Cove Palisades State Park.

Cove Palisades State Park.

Wanderlust – noun: A strong desire to travel.  And maybe see more stars, in the sky, than I possibly could in crowded cities of lights, horns and loud music.  Thanks for the truck rides, dad.  They fill my dreams with memories of the wind, the hum of an engine and miles of stars.  

Archie the Multistrada, my favorite form of transportation, and stars as far as the eye could see in the Oregon high desert. 

Archie the Multistrada, my favorite form of transportation, and stars as far as the eye could see in the Oregon high desert. 

Iron Butt “Bun Burner 1500”

Ode to my motorcycle: A collection of plastic, metal, carbon fiber and liquids, combustible and lubricating, all mixed together in an Italian factory by men and women who drink wine and eat prosciutto. These are my kind of people, building my kind of motorcycle, and it is perfect.  Its perfection lies not in its design and appeal but in that when I turn it on, it turns me on and gets the little synapses in my head all fired up at the thought of the next adventure to work play explore race and camaraderie. 

            Sweet Wife Ann is, as she would say, a “good sport” about most of these shenanigans.  I wouldn’t dummy it down like that, but she once uttered a magical sentence in a time of doubt and questioning: “If you win, I win.”  She might shake her head or roll her eyes at my constant braaping jargon about this bike that bike this ride that ride, but she’s right there pushing me out to do these things because if you win, then I win.  In came the idea of an obnoxiously long and fast ride just to prove that it can be done, pushed by a group of egomaniacal motorcyclists that love to wear patches of been there done that on their leather outfits., The Iron Butt Association.
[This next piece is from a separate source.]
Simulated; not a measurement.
{"formula": "Ba3Bi2TeO9", "space_group": "P-3c1", "property": "the band gap in LAK, TASK, mTASK or HLE17, semilocal stand-ins for a hybrid", "method": {"name": "a meta-GGA made for gaps, starting from the crystal as relaxed in r²SCAN", "program": "VASP 6.6.1", "settings": {"functional": "mTASK"}, "run_in": "mTASK", "in_general": "Each meta-GGA is self-consistent on the ground state's structure and magnetic order, without spin–orbit coupling. Against measured gaps, our mean signed errors for s–p semiconductors and for insulators over 4.5 eV were: TASK +0.1 and −0.5 eV, mTASK +0.4 and +0.5, LAK −0.2 and −2.4, HLE17 −0.3 and −1.7, and r²SCAN −0.6 and −2.5. All were low for oxides with empty d shells, and TASK averaged −0.7 in oxides and fluorides. VASP gives the levels, and our own scripts find the band edges. Any check in GPAW calls Libxc through a wrapper of our own for LAK and HLE17, and makes some of its PAW files afresh.", "caveats": ["With Tl, Pb or Bi, mTASK's gaps lay 1.0 eV over the measured ones on average in our six tests, partly for want of spin–orbit coupling."]}, "notes": ["With Tl, Pb or Bi, mTASK's gaps lay 1.0 eV over the measured ones on average in our six tests, partly for want of spin–orbit coupling."], "structure": {"cell": {"a": 6.212, "c": 14.819}, "sites": [["Ba", "2a", 0, 0, 0.25], ["Ba", "4d", "1/3", "2/3", 0.081], ["Bi", "4d", "1/3", "2/3", 0.3324], ["Te", "2b", 0, 0, 0], ["O", "6f", 0.4459, 0, 0.25], ["O", "12g", 0.0759, 0.2857, 0.9248]], "relaxed_in": "r²SCAN", "starting_structure": "a measured one from the Crystallography Open Database"}, "values": {"band_gap_in_mTASK_in_eV": 3.32, "excess_of_the_least_direct_gap_over_the_band_gap_in_mTASK_in_eV": 0.04}, "notes_on_the_results": {"notes": ["Band gap in mTASK, by VASP, on the structure that r²SCAN gave: 3.32 eV, indirect, from a point near k = (0.01, 0.24, 0.1) to a point near k = (0, 0.35, 0.28). At their nearest, the two edges' k-points lie 0.15 Å⁻¹ apart. The least direct gap is 3.35 eV, at a point near k = (0, 0.3, 0.26). Here k is in the reciprocal axes of the conventional cell.", "Band gap in r²SCAN itself, by our DFT code in the ground state: 2.61 eV, indirect, from a point near k = (0.01, 0.25, 0.11) to Γ."]}, "run_times": {"this_calculation": ["VASP, mTASK ground state and band-edge search (30 atoms, 36 k-points): 37 min on 16 vCPUs (AMD EPYC)."]}}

They have cute little names for the challenges like “Saddle Sore” and “Bun Burner” but, you know, you have to label bits and pieces of life so that they are easier to tell apart.  As most motorcyclists will knowingly joke about this kind of thing, every big ride starts out with 10 willing participants who whittle down to 6 maybes which break down to 5 for-sures and ends up with 3 dudes who are ready to go.  But first, you need a witness for the IBA(Iron Butt Association) Bun Burner ride, who will attest to your insanity and wish you well travels and kiss you on the lips with wishes of your timely return.  Ok, maybe only I got kissed on the lips as our witness was Sweet Wife Ann. 

            The heroes of this tale are PJ, Dave, and yours truly.  After a quick interview, plastered on Facebook, by dear friend and MotoCorsa hype-man/Grand Master/General Manager Arun Sharma, we took off only to stop for fuel.  Three of the same bike with three totally different men set for the same destination of miles and fuel stops and burned buns with hopes of doing it all under 36 hours while blasting past Oregon, Nevada, Utah, Idaho and back to sweet beautiful welcoming Oregon. We climbed towards the still white with snow Mount Hood, as we headed southeast and the chill of the mid-June Sunday morning grew more intense by the minute as the air temperature steadily dropped until the thought of sliding off the road became all too seemingly possible.  Damn the water pack, which I wore, for getting colder and colder and setting in a chill through my back. Once over the mountain, the terrain changed dramatically from a sea of Douglas Firs to the high desert of Central Oregon.  As I stood up on my perfect motorcycle and swiveled my head from left to right, I saw more white and tall mountain peaks, in that moment, than ever in one place in this one life.  Recognize this beauty and this day.  The Universe does not disappoint.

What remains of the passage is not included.